Along the expansion of the Panama Canal comes the strategic desire for Panama to become a top logistics hub and capitalize on added-value logistics. Economic potential for getting this formula right is massive. It will take more than just adding warehouses and industrial parks, it will also require a deliberate strategy.
The Logistics Cabinet of the Panamanian government passed, in April 2018, a National Logistics Strategy to fit this requirement. Originally conceived in 2015 as a 15-year strategy, it is now 12-year strategy that aims to make an Interoceanic Zone, or Canal Zone, the worldwide leader in value-added logistics. The main tenets of this zone: innovation and global connectivity. Also in 2018, the Ministry of Commerce and Industries (MICI) helped launch the region’s first Global Center of Excellence in logistics and industry, collaborating with DHL for the project. This Global Center of Excellence is being established to fully support the aims of the National Logistics Strategy. President Juan Carlos Varela went to Germany in 2016, and the center is direct result of that mission—a result that Panama is hoping will attract multinational companies across industries to set up along the isthmus.
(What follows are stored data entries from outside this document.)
Simulation summary

* Ge1 Nb1 O6 Sc1 (P42nm, tetragonal), point defect Vac_Ge^0, 36-atom cell: DD-RSH-CAM (remark: doubtful) computed widest DOS gap near the Fermi level E_F 3.071 eV
* ceria (CeO2), point defect Nb_Ce, 1 in 8: RS-DDH computed widest DOS gap near the Fermi level E_F 3.028 eV, computed occupied-unoccupied gap 0.000 eV, total spin magnetic moment of the cell 1 μB, highest spin moment of any atom 0.172 μB [lab value: undoped CeO2 (cubic, Fm-3m): band gap 3.2 eV]
* Se1 Sr6 Te5 (C2/m, monoclinic): HSE06+SOC computed widest DOS gap near the Fermi level E_F 2.273 eV, computed occupied-unoccupied gap 2.273 eV
* Cd3 Mg2 Se6 Zn1 (Cm, monoclinic), point defect Vac_Mg^0 (site 2 of 2), 36-atom cell: HSE06 hybrid DFT computed widest DOS gap near the Fermi level E_F 1.827 eV, computed occupied-unoccupied gap 0.000 eV, highest spin moment of any atom 0.277 μB
* Li2HgSnTe4 (I-42m), Cd substituting for Hg, 1 in 4: r²SCANh computed widest DOS gap near the Fermi level E_F 1.372 eV, computed occupied-unoccupied gap 1.372 eV
* ordered In0.5Al0.5Sb (R3m, rhombohedral), point defect Zn_Al (site 2 of 2), 1 in 8: DFT (PBEsol) computed widest DOS gap near the Fermi level E_F 0.355 eV, computed occupied-unoccupied gap 0.000 eV
* Cs2K2HgAs2 (R-3m), neutral Hg-on-As antisite, 28-atom cell: vdW-DF-cx computed widest DOS gap near the Fermi level E_F 0.556 eV, computed occupied-unoccupied gap 0.000 eV
* Ca1 Cl6 Li2 Mg1 (R3, rhombohedral), point defect Zn_Ca, 1 in 4: HSE06 hybrid DFT computed widest DOS gap near the Fermi level E_F 5.901 eV, computed occupied-unoccupied gap 5.901 eV
* Cd5 S4 Se2 Zn1 (Pmm2, orthorhombic), point defect Vac_Cd^0 (next to 3 S and 1 Se), 24-atom cell: r2SCAN meta-GGA (remark: doubtful: the moment doesn't fit the electron count, so bands are partly filled on this k-mesh) computed widest DOS gap near the Fermi level E_F 1.305 eV, computed occupied-unoccupied gap 0.000 eV
* Cu1 Se3 Sr1 Y1 (Cmcm, orthorhombic): DFT-LDA computed widest DOS gap near the Fermi level E_F 0.983 eV, computed occupied-unoccupied gap 0.983 eV
* Zn2CdTe3 (Cmc21): HSE06 hybrid DFT computed widest DOS gap near the Fermi level E_F 1.977 eV, computed occupied-unoccupied gap 1.977 eV
* La2TaNbO8 (P2): HSE06 hybrid DFT computed widest DOS gap near the Fermi level E_F 4.982 eV, computed occupied-unoccupied gap 4.982 eV
* P, point defect O_P in a sheet, 1 in 48: HSE06 hybrid DFT (remark: doubtful: the cell isn't fully relaxed) computed widest DOS gap near the Fermi level E_F 1.159 eV, computed occupied-unoccupied gap 0.000 eV
* As1 P5, point defect Sb_P (site 2 of 5) in a sheet, 1 in 25: HSE06 hybrid DFT computed widest DOS gap near the Fermi level E_F 1.592 eV, computed occupied-unoccupied gap 1.592 eV
* MgAl2O4 (Cmcm), P substituting for O (next to 2 Al and 2 Mg), 1 in 40: DFT-LDA (remark: doubtful) computed widest DOS gap near the Fermi level E_F 1.905 eV
* Mn3 Na1 O6 (C2/m, monoclinic), point defect S_O (site 1 of 2), 1 in 18: MS0 computed widest DOS gap near the Fermi level E_F 1.140 eV, computed occupied-unoccupied gap 0.000 eV
* Mg3V2O8 (Cmce): HSE06 hybrid DFT computed widest DOS gap near the Fermi level E_F 4.962 eV, computed occupied-unoccupied gap 4.962 eV [lab value: optical gap 3.85 eV (fundamental absorption boundary, optical absorption)]
* ordered Cd0.125Zn0.875S (Pm, monoclinic), point defect As_S (site 6 of 8), 1 in 16: HSE06 hybrid DFT (remark: doubtful: differences from other cells or methods may come from unequal k-meshes, smearings or other settings) computed widest DOS gap near the Fermi level E_F 1.445 eV
* Hg1 Mg1 P4 Sn2 (I-4, tetragonal), point defect In_Sn (site 2 of 2), 1 in 8: optB88-vdW computed widest DOS gap near the Fermi level E_F 0.498 eV, computed occupied-unoccupied gap 0.000 eV
* 4H-SiC (P63mc, hexagonal): HSE06 hybrid DFT computed widest DOS gap near the Fermi level E_F 3.196 eV, computed occupied-unoccupied gap 3.196 eV [lab value: band gap 3.26 eV (4H, below 5 K)]
* Mg3 Nb6 O11 (P-3m1, trigonal): HSE06 hybrid DFT computed widest DOS gap near the Fermi level E_F 1.234 eV, computed occupied-unoccupied gap 1.234 eV
* ordered In0.5Al0.5N (Pmm2, orthorhombic), point defect Cd_In (site 1 of 2), 1 in 12: DFT (PBEsol) (remark: doubtful: the moment doesn't fit the electron count, so bands are partly filled on this k-mesh) computed widest DOS gap near the Fermi level E_F 0.564 eV, computed occupied-unoccupied gap 0.000 eV [lab value: In0.5Al0.5N (alloy, wurtzite, P63mc): optical gap 2.56 eV (film, sputtered on sapphire, degenerate n-type 10^20-10^21 cm-3, Burstein-Moss shifted)]
* wurtzite-stannite Cu2HgSiS4: r²SCANh computed widest DOS gap near the Fermi level E_F 1.421 eV, computed occupied-unoccupied gap 1.421 eV
* Ca1 F5 Mn1 (C2/c, monoclinic): HISS (remark: not the ground state; doubtful) computed widest DOS gap near the Fermi level E_F 4.381 eV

The Latin American iteration of the Global Centers for Excellence is based off of DHL’s model in Singapore. Singapore’s Global Center for Excellence aims to make the urbanized, island city-state a hub in the South Asian region. The name of the game in Singapore is quality, as quality control is the key to maximizing efficiency.
Minister of Commerce Augusto Arosemena expects Panama’s Global Center for Excellence to similarly propel to country as a preferred hub for industry, logistics, and transport. One of the main focus areas of the center is making available solutions for industries to thrive.
DHL, as a partner, is keen to help develop and sophisticate Panama’s industry sub-segments because more industry opportunities means more demand for logistics and transport. According to DHL’s Panama Country Profile, the canal expansion and center for excellence will increase capacity by 5,000 pieces per hour, a 250% increase from before creating the hub. This augmented capacity for logistics and transport will represent a magnified opportunity for industry.
With the right strategies, policies, and partners in place, the Colón Free Trade Zone (FTZ) along the canal is better equipped to fulfill its role in Panama’s industrial ambitions. Already the largest FTZ in the western hemisphere and second largest in the world, the zona libre is dedicated to re-exporting, making the opportunity for value-added logistics hub. Colón FTZ supplies goods to other free zones across the globe—to China, Taiwan, Japan, and South Korea to the west and France, the UK, Switzerland, and Italy in the east.
Not to mention, Panama’s plays a significant role in the region, and the region a reciprocal role for Panama. The Latin American region accounts for some 83% of exports from Colón FTZ. Cataloging Panama’s growth in value-added industries first requires taking stock of the current situation. Via Santander’s Trade Portal, we know industry only contributed 15.6%, employing over 18% of the workforce, in 2017. The main sub-segments within industry included food preparation, dairy products, sugar refinery, clothes manufacturing, petroleum products, chemical products, paper products, printing, furniture manufacturing, and construction. There was an uptick in industrial production in the first three quarters 2017 following the expansion of the Panama Canal, and IndexMundi puts 2017’s industrial production growth rate at an estimated 4.7%. Added to the mix of things supporting Panama’s industrial targets are the stable economy and political climate, making the country’s ambitions to become an added-value power player in the region and beyond a likely proposition. Strategic industry along the isthmus is paramount to building Panama’s logistics hub.